I don't buy that argument. If the plumber/electrician is working for a company and driving a company car, then the company will pay the extra $15 for that corporate vehicle to be in Manhattan.
If the person has their own business then they can easily afford the daily $15. Skilled trades and the owners of those companies make very good wages in NYC.
I see plenty of blue collar workers on the MTA. Its one of the fastest ways to get around Manhattan and much cheaper than paying for parking.
I have a problem with this “can easily afford” logic. This is not true, and this is not how taxation should work. You are just justifying stealing money from blue collar by bogus “they can afford it” logic.
A lot of NYC residents can easily afford extra $15 (their incomes are like 6 figures) why not just spread the tax to everyone to make it more equitable?

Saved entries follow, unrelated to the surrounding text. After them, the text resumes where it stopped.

Q: What does HSE06 give for YLaAl4 (space group F-43m) (constrained to the YScAl4 lattice)?
A: The wavenumber of the lowest-lying optical phonon at the Brillouin zone centre (negative if imaginary) is 156.7 cm⁻¹.

Task: estimate the PET-OMat-S (machine-learned potential) result for RbYS2 (space group P63/mmc).
Answer: wavenumber of the lowest-lying optical phonon at the Brillouin zone centre (negative if imaginary) 43.58 cm⁻¹

Task: estimate the MACE-MPA-0 (machine-learned potential) result for FePt2 (space group Immm).
Answer: wavenumber of the lowest-lying optical phonon at the Brillouin zone centre (negative if imaginary) 88.46 cm⁻¹

Q: What does SG4 give for 4H-Ge (space group P63/mmc) (-1.6% uniaxial strain along [11-20])?
A: The wavenumber of the lowest-lying optical phonon at the Brillouin zone centre (negative if imaginary) is 42.57 cm⁻¹.

Task: estimate the HSE06+D3(BJ) result for TiSn2S3Se3 (space group P3m1) (on the lattice of ZrSn2S3Se3).
Answer: wavenumber of the lowest-lying optical phonon at the Brillouin zone centre (negative if imaginary) 23.30 cm⁻¹

Q: What does PBEsol give for CdZn2S2Se (space group R3m)?
A: The wavenumber of the lowest-lying optical phonon at the Brillouin zone centre (negative if imaginary) is 38.70 cm⁻¹.

Q: What does PET-MAD-S 1.6+D3(BJ) (machine-learned potential) give for Be2Br3I (space group Cm) (constrained to the Be2Cl3I lattice)?
A: The wavenumber of the lowest-lying optical phonon at the Brillouin zone centre (negative if imaginary) is 59.31 cm⁻¹.

Q: What does PBEsol give for AgInGeSe4 (space group I-4)?
A: The wavenumber of the lowest-lying optical phonon at the Brillouin zone centre (negative if imaginary) is 48.40 cm⁻¹.

Experiment gives Al0.5Ga0.5As (alloy, F-43m) at ambient pressure a thermal conductivity of 11 W/(m K) (alloy).
Task: estimate the PBEsol result for CuAu-ordered GaAlAs2 (at a pressure of 2 GPa).
Answer: wavenumber of the lowest-lying optical phonon at the Brillouin zone centre (negative if imaginary) 78.11 cm⁻¹, lattice thermal conductivity at 300 K, averaged over x, y and z 38.41 W/m·K, κ_L perpendicular to c at 300 K 39.16 W/m·K and average lattice thermal conductivity of the isotopically pure crystal at 300 K 38.90 W/m·K

Task: estimate the r2SCAN result for monoclinic Cu2SiS3 (space group Cc) (-1.5% biaxial strain in the (001) plane).
Answer: wavenumber of the lowest-lying optical phonon at the Brillouin zone centre (negative if imaginary) 71.76 cm⁻¹, one-third of the trace of the high-frequency dielectric tensor 8.019 and static refractive index n(0) averaged over directions 2.832

Task: estimate the PBEsol result for Mg3Y2Lu (space group P4/mmm).
Answer: wavenumber of the lowest-lying optical phonon at the Brillouin zone centre (negative if imaginary) 76.87 cm⁻¹

Q: What does rVV10 give for Ti4S3Se3Te2 (space group P3m1)?
A: The wavenumber of the lowest-lying optical phonon at the Brillouin zone centre (negative if imaginary) is 13.47 cm⁻¹.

And more revenue for MTA
all costs are passes through, but elasticity of demand and supply will lead to consumer/supplier splitting the tax in the ratio of their respectable elasticities.
fundamentally though it is NOT about reducing congestion, it is about stealing money from poor blue collar workers from outer boroughs, and handing them out to finance MTA's bogus overtime and 400k salaries for doing nothing useful.
while also enabling rich urban liberals from manhattan to signal their "ecology conciousness"
> it is about stealing money from poor blue collar workers from outer boroughs
It isn’t though, is it? What percentage of poor blue collar workers in the outer boroughs drive into the CBD of Manhattan for work on a regular basis? Very few. The cost of parking already makes it prohibitive for most. If they work as e.g. an electrician they’re already passing the parking fee onto their customer. Congestion charge will be the same.
But yeah, sure, there will be a small number of people affected that way. But orders of magnitude more poor blue collar workers would benefit from better public transit. You can’t run a city by vetoing anything that has a negative effect to someone. Nothing will ever get done.